Question: You just started performances this past weekend. How did they go?
Caroline Bowman: It went well. It was nice to finally have audiences! I’ve been in rehearsals for six weeks now because I had a week before the whole ensemble came in. So, it was definitely nice and rewarding to have an audience there.

Question: What was the audition process like? I would think this was a role that was pretty coveted by actors.
Bowman: Well, the audition process was about three months long. I had my very first audition in February, and then I didn't find out I got the role until May 7. I went into callback after callback, and every single time I went in to sing for them, they added a song. So by the end I was singing seven or eight songs from the show, and I also danced for them on three separate occasions. [Laughs.] It was quite an intense audition process, definitely the most intense I’ve ever had. But I understand why they had to put us through that process, especially now, because this part is a marathon – it’s huge. They really have to trust somebody, and I'm so grateful they chose to trust me. Thus far, I’ve only done three performances, and it’s just the most exciting and gratifying, and most challenging, experience of my life. I’m excited to keep exploring because it’s just the beginning now.

Bowman in Evita.
photo by Richard Termine

Question: How familiar were you with the show? Were you an Evita fan? Had you seen the revival?
Bowman: Yes. It’s definitely on my list of dream roles, so this is pretty exciting. I was more familiar with the movie, the Madonna version. I’ve had that since it came out. I never got to see it on Broadway, the most recent revival. I’ve seen different incarnations of it. I grew up in Maryland, so I went and saw a bunch of productions of it there when I was a kid. I actually had to do a lot of research before my auditions just so I could remind myself of the story and who this woman was, and obviously the research continued when I got the role.

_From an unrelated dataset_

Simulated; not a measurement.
{"formula": "C8H5BrCl3N3", "space_group": "P2_1/m", "property": "orbital make-up of the electronic states", "method": {"name": "r²SCAN+rVV10, with Löwdin's projections of the states", "program": "our DFT code", "known_error": "In our tests on 61 crystals, our DFT code and VASP agreed within 0.05 eV on a centre and 1 point on a share nine times in ten, but another choice of orbitals often changes a share by 10 to 60% of itself, and typically moves a centre by 0.1 eV, or by 0.3 for an early metal's d and 0.7 for a metal's p."}, "notes": ["Our DFT code projects the states on free atoms' orbitals, made orthogonal by Löwdin's method, and our own script averages over energy, so counts and shares are approximate.", "A shell's centre is the mean energy of the middle 80% of its filled states, over all its element's atoms, and its marks are the means around their 10% and 90% points. Its count includes its share of the bonds, so a formally empty shell has one too.", "What a shell has below the lowest energy that is counted, as in the 2s bands of N, O and F, is left out, so its count can be short.", "Energies are from the valence-band top, and states are counted down to −12 eV. A shell may have gaps between its marks, so its centre is a mean and needn't be a level. Weight in a distant band can pull a mark far out, and the centre too.", "The shares of the highest filled and the lowest empty state are means over any states that are degenerate with them. Those within 0.3 eV can differ, since a flatter band nearby can outweigh that state.", "The rest of the states lies in shells that aren't named, such as most elements' outer s, or in no orbital, as between the atoms.", "These states are calculated without spin–orbit coupling, which would split Br 4p.", "The remaining notes are on the crystal's structure and ground state.", "A measured crystal that otherwise matches it is reported with a distortion to a lower symmetry, which the calculated one lacks.", "In a crystal of molecules, the gap in r²SCAN+rVV10 was typically 35 to 45% narrower than by G₀W₀ in our tests."], "structure": {"cell": {"a": 7.286, "b": 6.56, "c": 11.15, "beta": 91.38}, "sites": [["C", "2e", 0.0081, 0.25, 0.089], ["C", "2e", 0.1144, 0.25, 0.3217], ["C", "2e", 0.2391, 0.25, 0.2269], ["C", "2e", 0.5594, 0.25, 0.9297], ["C", "2e", 0.7219, 0.25, 0.0119], ["C", "2e", 0.7828, 0.25, 0.3886], ["C", "2e", 0.9069, 0.25, 0.9823], ["C", "2e", 0.9293, 0.25, 0.2962], ["H", "2e", 0.1641, 0.25, 0.4137], ["H", "2e", 0.3857, 0.25, 0.2455], ["H", "2e", 0.433, 0.25, 0.9799], ["H", "4f", 0.4393, 0.6153, 0.1281], ["N", "2e", 0.1876, 0.25, 0.113], ["N", "2e", 0.7032, 0.25, 0.1321], ["N", "2e", 0.8754, 0.25, 0.1783], ["Br", "2e", 0.0116, 0.25, 0.8314], ["Cl", "2e", 0.8743, 0.25, 0.5376], ["Cl", "4f", 0.3556, 0.5254, 0.6287]], "relaxed_in": "r²SCAN+rVV10", "starting_structure": "a measured one from the Crystallography Open Database"}, "values": {"filled_shells": {"C 2p": {"electrons_per_atom": 2.5, "centre_eV": -5.36, "lower_mark_eV": -9.1, "upper_mark_eV": -1.3}, "H 1s": {"electrons_per_atom": 0.7, "centre_eV": -5.31, "lower_mark_eV": -9.4, "upper_mark_eV": -3.1}, "N 2p": {"electrons_per_atom": 3.2, "centre_eV": -4.63, "lower_mark_eV": -9.9, "upper_mark_eV": -0.9}, "Br 4p": {"electrons_per_atom": 5.0, "centre_eV": -2.74, "lower_mark_eV": -5.9, "upper_mark_eV": -0.9}, "Cl 3p": {"electrons_per_atom": 5.0, "centre_eV": -3.7, "lower_mark_eV": -7.3, "upper_mark_eV": -2.3}}, "shares_within_0.3_eV_of_the_valence_band_top_percent": {"C 2p": 52, "N 2p": 23, "Br 4p": 21, "Cl 3p": 2, "H 1s": 1, "the rest": 1}, "shares_within_0.3_eV_of_the_conduction_band_bottom_percent": {"C 2p": 52, "N 2p": 27, "Cl 3p": 13, "H 1s": 1, "the rest": 7}, "shares_of_the_highest_filled_state_percent": {"C 2p": 54, "N 2p": 27, "Br 4p": 16, "Cl 3p": 1, "H 1s": 1, "the rest": 1}, "shares_of_the_lowest_empty_state_percent": {"C 2p": 51, "N 2p": 27, "Cl 3p": 13, "H 1s": 1, "the rest": 8}}, "ground_state": {"method": "r²SCAN+rVV10", "program": "our DFT code", "energy_above_hull_meV_per_atom": 317, "magnetic_order": "none"}, "notes_on_the_results": {"notes": ["The remaining notes are on the crystal's structure and ground state.", "Its volume ends 5% smaller than in the measured structure from which it began. The calculation leaves out thermal and zero-point expansion.", "The crystal's relaxation began in space group P2_1 with 40 atoms in the primitive cell, and ended within 0.03 Å of the higher symmetry of space group P2_1/m."]}, "run_times": {"this_property": ["Our DFT code, r²SCAN+rVV10 single point with density of states (40 atoms, 48 k-points, 360-point k-mesh for the density of states): 98 s on 16 vCPUs (AMD EPYC)."]}}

Question: What was the rehearsal process like? Who directed and choreographed the tour?
Bowman: Seth Sklar-Heyn directed, and he’s Michael Grandage’s assistant or associate on the Broadway production. My very first week was just me and Josh Young, who’s playing Che, who's incredible, and then Desi Oakley, who is the Eva alternate, who also happens to be one of my very best friends. So the three of us rehearsed the very first week just to get our footing and to get a headstart. And [rehearsals were also with] Jenny Ford, who was the Broadway dance captain. She worked with us very closely the very first week, and then the second week was with the full cast, and Kristen Blodgette was our music director, who was sensational, and Chris Bailey, who is Rob Ashford’s second-hand man, he's our choreographer for the production.

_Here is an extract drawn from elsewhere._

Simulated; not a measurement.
{"formula": "Sn", "space_group": "Fd-3m", "property": "lattice thermal conductivity", "of": {"temperature_K": 600}, "method": {"name": "the phonons' Boltzmann equation with three-phonon, four-phonon and isotope scattering but none by electrons, and wave-like tunnelling between branches, on forces from r²SCAN", "program": "The DFT code, phono3py 4.13 and FourPhonon 1.3, with our own scripts for the force constants", "known_error": "In our test of r²SCAN near 300 K on 44 crystals that are bonded in three dimensions, it lay typically 13% above single crystals' measured values and 50% above polycrystals', and one in ten was off by a factor of 2. None of those was a metal or a magnet, or held hydrogen."}, "notes": ["The conductivity is a mean over directions, for the perfect lattice as it is at 0 K, whether or not that survives to this temperature.", "The force constants were fitted to the forces in 72 randomly displaced supercells.", "In r²SCAN the crystal has no gap, or one of under 0.1 eV. Heat that electrons carry, which is most of a good metal's, is left out, and so is their scattering of phonons. In our test, InAs, InSb and black phosphorus, whose calculated gaps are under 0.1 eV, came within 13% of their measured conductivities. Cu, TiC and θ-TaN came within 15% of the lattice's part in published calculations that have that scattering, but W was 4 times as high. Al was about 2 to 3.5 times as high as published even without it.", "The strongest bonds set the cubic forces' share, which says little of a loosely held atom.", "The carriers' medians are weighted by the heat that each mode carries, and that of the free path needn't be the product of the other two. These medians follow whichever modes still carry the heat, so more scattering can raise them.", "Branches are counted from the lowest at each wavevector.", "The phonons' mesh has 9,261 wavevectors, and a listed mode's share of the heat is that of all its equivalent wavevectors together. The modes nearest Γ also stand for the longer waves that the mesh misses, so their shares, and those of the lowest frequencies, depend on the mesh. The four-phonon rates are sampled at random, so the lifetime and share of a mode that is scattered mostly that way can be far off.", "Tunnelling between branches is in the conductivity, and is left out of the shares of the heat and of the medians. Tunnelling isn't calculated again for any figure in grains, with one isotope or without four-phonon scattering.", "The grains' walls are taken to scatter every phonon.", "The heat capacity and the diffusivity too are the vibrations' alone.", "The supercells' electrons are smeared by 0.2 eV, which weakens any anomaly that comes from the Fermi surface.", "Wavevectors q are in the reciprocal axes of the conventional cell.", "The values leave out spin–orbit coupling."], "caution": "The crystal's structure or ground state is in some doubt; see the notes after the results.", "structure": {"origin_choice": 2, "cell": {"a": 6.566}, "sites": [["Sn", "8a", 0.125, 0.125, 0.125]], "relaxed_in": "r²SCAN", "starting_structure": "a measured one from the Crystallography Open Database"}, "values": {"conductivity_W_per_m_K": 9.9, "isotopically_pure_conductivity_W_per_m_K": 10, "conductivity_in_100_nm_grains_W_per_m_K": 4.0, "lattice_thermal_diffusivity_mm2_per_s": 8.5, "isochoric_heat_capacity_MJ_per_m3_K": 1.16, "heat_carriers": {"median_free_path_nm": 210, "median_speed_km_per_s": 1.9, "median_lifetime_ps": 110, "percent_of_heat_capacity_that_carries_half_the_heat": 0.75}, "frequency_below_which_heat_is_carried_cm-1": {"50%": 29, "90%": 71}, "percent_of_heat_by_frequency_cm-1": {"0 to 20": 37, "20 to 40": 29, "40 to 60": 21, "60 to 80": 4, "80 to 100": 2, "100 to 120": 3, "over 120": 4}, "percent_of_heat_by_branch": {"1": 28, "2": 30, "3": 39, "4": 3, "5": 0, "6": 0}, "modes_that_carry_the_most_heat": [{"branch": 3, "at": "q = (1/21, 1/21, 1/21)", "equivalent_wavevectors": 8, "frequency_cm-1": 16, "speed_km_per_s": 3.8, "lifetime_ps": 520, "percent_of_heat": 7.1}, {"branch": 3, "at": "q = (2/21, 0, 0)", "equivalent_wavevectors": 6, "frequency_cm-1": 17, "speed_km_per_s": 3.4, "lifetime_ps": 700, "percent_of_heat": 5.5}, {"branch": 1, "at": "q = (1/21, 1/21, 1/21)", "equivalent_wavevectors": 8, "frequency_cm-1": 8, "speed_km_per_s": 1.8, "lifetime_ps": 1400, "percent_of_heat": 4.3}, {"branch": 2, "at": "q = (1/21, 1/21, 1/21)", "equivalent_wavevectors": 8, "frequency_cm-1": 8, "speed_km_per_s": 1.8, "lifetime_ps": 1400, "percent_of_heat": 4.3}, {"branch": 3, "at": "q = (1/7, 1/21, 1/21)", "equivalent_wavevectors": 24, "frequency_cm-1": 29, "speed_km_per_s": 3.6, "lifetime_ps": 130, "percent_of_heat": 3.3}, {"branch": 3, "at": "q = (2/21, 2/21, 0)", "equivalent_wavevectors": 12, "frequency_cm-1": 25, "speed_km_per_s": 3.6, "lifetime_ps": 190, "percent_of_heat": 2.6}, {"branch": 1, "at": "q = (1/7, 1/21, 1/21)", "equivalent_wavevectors": 24, "frequency_cm-1": 16, "speed_km_per_s": 2.1, "lifetime_ps": 280, "percent_of_heat": 2.4}, {"branch": 1, "at": "q = (2/21, 2/21, 0)", "equivalent_wavevectors": 12, "frequency_cm-1": 12, "speed_km_per_s": 1.6, "lifetime_ps": 770, "percent_of_heat": 2.2}], "heat_capacity_weighted_anharmonic_linewidth_percent_of_frequency": 1.8, "cubic_forces_at_classical_thermal_displacements_percent_of_harmonic": 25, "four_phonon_percent_of_heat_carrying_phonons_scattering": 31, "tunnelling_percent_of_conductivity": 1}, "ground_state": {"method": "r²SCAN", "program": "dft", "energy_above_hull_meV_per_atom": 0, "magnetic_order": "none"}, "notes_on_the_results": {"notes": ["The conductivity would be 49% higher without four-phonon scattering, and 2% lower in the relaxation-time approximation.", "Our own correction for the longest sound waves, which phono3py's mesh samples poorly, gives 12% of the conductivity.", "A separate calculation of its harmonic spectrum, by frozen waves, found no imaginary mode at its own wavevectors.", "The remaining notes are on the crystal's structure and ground state.", "The ground state's bands, in r²SCAN, touch or overlap only slightly, and that functional can close a real gap."]}, "run_times": {"this_property": ["Drawing of randomly displaced supercells: 1 s on 4 vCPUs (AMD EPYC).", "r²SCAN single point, 74 runs: from 10 s (16 atoms, 36 k-points) to 70 s (30 atoms, 48 k-points) on 16 vCPUs, summing to 35 min.", "r²SCAN single point, 2 runs (18 atoms, 24 k-points): 31 to 32 s each on 4 vCPUs (AMD EPYC).", "phono3py and FourPhonon, phonon Boltzmann transport with three-phonon scattering and randomly sampled four-phonon processes, after a fit of force constants to given forces (2 atoms, 9,261 three-phonon q-points): 87 s on 16 vCPUs (AMD EPYC).", "Together these used 9.7 vCPU-hours."]}}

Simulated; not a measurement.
{"formula": "RbCrP2O5S2", "space_group": "C2", "property": "orbital make-up of the electronic states", "method": {"name": "r²SCAN, with Löwdin's projections of the states", "program": "our DFT code", "known_error": "In our tests on 61 crystals, our DFT code and VASP agreed within 0.05 eV on a centre and 1 point on a share nine times in ten, but another choice of orbitals often changes a share by 10 to 60% of itself, and typically moves a centre by 0.1 eV, or by 0.3 for an early metal's d and 0.7 for a metal's p."}, "notes": ["Our DFT code projects the states on free atoms' orbitals, made orthogonal by Löwdin's method, and our own script averages over energy, so counts and shares are approximate.", "A shell's centre is the mean energy of the middle 80% of its filled states, over all its element's atoms, and its marks are the means around their 10% and 90% points. Its count includes its share of the bonds, so a formally empty shell has one too.", "What a shell has below the lowest energy that is counted, as in the 2s bands of N, O and F, is left out, so its count can be short.", "Energies are from the valence-band top, and states are counted down to −12 eV, or −17 for Rb 4p. A shell may have gaps between its marks, so its centre is a mean and needn't be a level. Weight in a distant band can pull a mark far out, and the centre too.", "The shares of the highest filled and the lowest empty state are means over any states that are degenerate with them. Those within 0.3 eV can differ, since a flatter band nearby can outweigh that state.", "The rest of the states lies in shells that aren't named, such as most elements' outer s, or in no orbital, as between the atoms. Most metals' empty p shells aren't projected on, so their neighbours' counts and shares take in part of that weight.", "These states are calculated without spin–orbit coupling, which would split Rb 4p.", "The remaining notes are on the crystal's structure and ground state.", "r²SCAN can choose the wrong magnetic order, or give one to a crystal that really has none."], "caution": "The crystal's structure or ground state is in some doubt; see the notes after the results.", "values": {"filled_shells": {"Rb 4p": {"electrons_per_atom": 6.0, "centre_eV": -9.68, "lower_mark_eV": -9.7, "upper_mark_eV": -9.6}, "Cr 3d": {"electrons_per_atom": 4.2, "centre_eV": -1.74, "lower_mark_eV": -5.5, "upper_mark_eV": -0.2}, "P 3p": {"electrons_per_atom": 1.2, "centre_eV": -6.04, "lower_mark_eV": -9.7, "upper_mark_eV": -2.9}, "O 2p": {"electrons_per_atom": 4.9, "centre_eV": -4.22, "lower_mark_eV": -7.6, "upper_mark_eV": -1.9}, "S 3p": {"electrons_per_atom": 4.6, "centre_eV": -1.95, "lower_mark_eV": -5.0, "upper_mark_eV": -0.6}}, "shares_within_0.3_eV_of_the_valence_band_top_percent": {"Cr 3d": 51, "S 3p": 27, "O 2p": 17, "P 3p": 1, "the rest": 3}, "shares_within_0.3_eV_of_the_conduction_band_bottom_percent": {"Cr 3d": 56, "S 3p": 26, "O 2p": 8, "P 3p": 1, "the rest": 9}, "shares_of_the_highest_filled_state_percent": {"Cr 3d": 52, "O 2p": 24, "S 3p": 20, "P 3p": 1, "the rest": 3}, "shares_of_the_lowest_empty_state_percent": {"Cr 3d": 57, "S 3p": 24, "O 2p": 7, "P 3p": 1, "the rest": 10}, "other_spins_edge_below_the_valence_band_top_eV": 0.58, "other_spins_edge_above_the_conduction_band_bottom_eV": 0.83, "top_and_bottom_have_opposite_spins": false}, "structure": {"cell": {"a": 7.35, "b": 8.738, "c": 6.606, "beta": 97.34}, "sites": [["Rb", "2a", 0, 0, 0], ["Cr", "2b", 0, 0.6317, 0.5], ["P", "4c", 0.1988, 0.3065, 0.5666], ["O", "2b", 0, 0.2294, 0.5], ["O", "4c", 0.1654, 0.4696, 0.6317], ["O", "4c", 0.1873, 0.7885, 0.6093], ["S", "4c", 0.1709, 0.6741, 0.2115]], "relaxed_in": "r²SCAN", "starting_structure": "a calculated one from the Open Quantum Materials Database"}, "ground_state": {"method": "r²SCAN", "program": "our DFT code", "energy_above_hull_meV_per_atom": 46, "magnetic_order": "ferromagnetic", "kind_of_order_is_decided_in_this_method": false}, "notes_on_the_results": {"notes": ["The highest energy at which Rb 4p holds most of the states is −9.58 eV, and the next band begins 1.00 eV above that.", "The remaining notes are on the crystal's structure and ground state.", "The magnetic order is undecided, since the lowest states are too close to rank with confidence.", "The gap depends on the order: in r²SCAN and on the same k-points, another state, with opposed spins and no net moment, has a gap that is 0.06 eV wider.", "Without a U, the gap in r²SCAN of a compound with moments on an open d shell can be several times too narrow."]}, "run_times": {"this_property": ["Our DFT code, r²SCAN single point with density of states (11 atoms, 100 k-points, 900-point k-mesh for the density of states, spin-polarised): 78 s on 16 vCPUs (Intel Xeon)."]}}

The second week was with the whole cast, and we rehearsed in New York for three weeks total with the cast, but I rehearsed for four in New York. And then we came to Providence, and we’ve been here for three weeks, and we did tech, which has been a very long process. I don’t know if you saw the show on Broadway, but the lighting is just spectacular, and it's gorgeous, and so they were kind of relighting it for the tour, and that’s done by Neil Austin, and he does amazing work. So that’s taken a while, and plus there’s some minor differences from Broadway. We don’t have the levels, so they had to relight different scenes during the show that are [now on] stage level. So that’s just been reprogramming and making it as beautiful as we can. And then we opened on Sunday.